Text passage:
[hpsdr] Introducing the Hermes-Lite

John Marvin jm-hpsdr at themarvins.org
Sun Apr 13 21:55:00 PDT 2014


I definitely think there needs to be some thought on what, if any 
changes should be made. Obviously, in order to get the price in the 
range where it is, this is a very minimalist design. There's no I/O on 
the board other than the antenna connectors. The I/O is either on the 
FPGA board (LAN connector to talk HPSDR protocol) or non-existant, i.e. 
you have to use your PC I/O.

I'm thinking about the various differences in terms of where this fits 
in compared to the SDR stick boards, etc. The main thing this brings to 
the table is transmit capability at low cost. If you just want receive 
you'd be better off with a SDR stick HF1 board. However if you want 
transmit capability you need to buy the HF2 and the TX2 which gives you 
Hermes equivalent performance at a price that is a significant part (but 
still cheaper) of the cost of a full Hermes board.

What to do:
- a) Which three designations made up of two capital letters and a digit appear in the Hermes-Lite message?
- b) According to the Hermes-Lite message, why is the design very minimalist? Answer in one sentence.

Data block:
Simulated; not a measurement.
{"formula": "MgPd4P2", "space_group": "Cmmm", "property": "orbital make-up of the electronic states", "method": {"name": "r²SCAN, with Löwdin's projections of the states", "program": "our DFT code", "known_error": "In our tests on 61 crystals, our DFT code and VASP agreed within 0.05 eV on a centre and 1 point on a share nine times in ten, but another choice of orbitals often changes a share by 10 to 60% of itself, and typically moves a centre by 0.1 eV, or by 0.3 for an early metal's d and 0.7 for a metal's p."}, "notes": ["Our DFT code projects the states on free atoms' orbitals, made orthogonal by Löwdin's method, and our own script averages over energy, so counts and shares are approximate.", "A shell's centre is the mean energy of the middle 80% of its filled states, over all its element's atoms, and its marks are the means around their 10% and 90% points. Its count includes its share of the bonds, so a formally empty shell has one too.", "Energies are from the Fermi level, and states are counted down to −12 eV, or −17 for P 3p. A shell may have gaps between its marks, so its centre is a mean and needn't be a level. Weight in a distant band can pull a mark far out, and the centre too.", "Densities of states are of both spins, and are converged to about 5%, except beside narrow peaks and in dips. Those at the Fermi level are averaged over about 0.1 eV, so beside a steep edge they take in its tail.", "The rest of the states lies in shells that aren't named, such as most elements' outer s, or in no orbital, as between the atoms. Most metals' empty p shells aren't projected on, so their neighbours' counts and shares take in part of that weight."], "structure": {"cell": {"a": 4.15, "b": 12.418, "c": 4.202}, "sites": [["Mg", "2a", 0, 0, 0], ["Pd", "4i", 0, 0.336, 0], ["Pd", "4j", 0, 0.1698, 0.5], ["P", "4j", 0, 0.4136, 0.5]], "relaxed_in": "r²SCAN", "starting_structure": "a calculated one from the Alexandria database"}, "values": {"filled_shells": {"Pd 4d": {"electrons_per_atom": 9.3, "centre_eV": -3.5, "lower_mark_eV": -5.7, "upper_mark_eV": -1.7}, "P 3p": {"electrons_per_atom": 3.6, "centre_eV": -5.36, "lower_mark_eV": -8.3, "upper_mark_eV": -1.1}}, "states_at_the_fermi_level_per_eV_per_atom": 0.33, "mean_states_per_eV_per_atom_in_ranges_from_the_fermi_level": {"−1.5 to 0 eV": 0.44, "−0.3 to 0 eV": 0.28, "0 to 0.3 eV": 0.34, "0 to 1.5 eV": 0.33}, "shares_at_the_fermi_level_percent": {"Pd 4d": 43, "P 3p": 32, "the rest": 24}, "states_at_the_fermi_level_per_eV_per_atom_of_its_element": {"Pd 4d": 0.25, "P 3p": 0.37}}, "ground_state": {"method": "r²SCAN", "program": "our DFT code", "energy_above_hull_meV_per_atom": 35, "magnetic_order": "none"}, "notes_on_the_results": {"notes": ["Within 1.5 eV of the Fermi level the density of states, per eV and atom and averaged over about 0.1 eV, is highest (0.62) at −0.90 eV. Within 1.5 eV of the Fermi level it is lowest (0.27) at −0.15 eV."]}, "run_times": {"this_property": ["Our DFT code, r²SCAN single point with density of states (7 atoms, 9×9×9 k-mesh, 4,624-point k-mesh for the density of states): 24 s on 16 vCPUs (AMD EPYC)."]}}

Task-by-task results:
- a) HF1, HF2 and TX2.

- b) The design is very minimalist in order to get the price in the range where it is.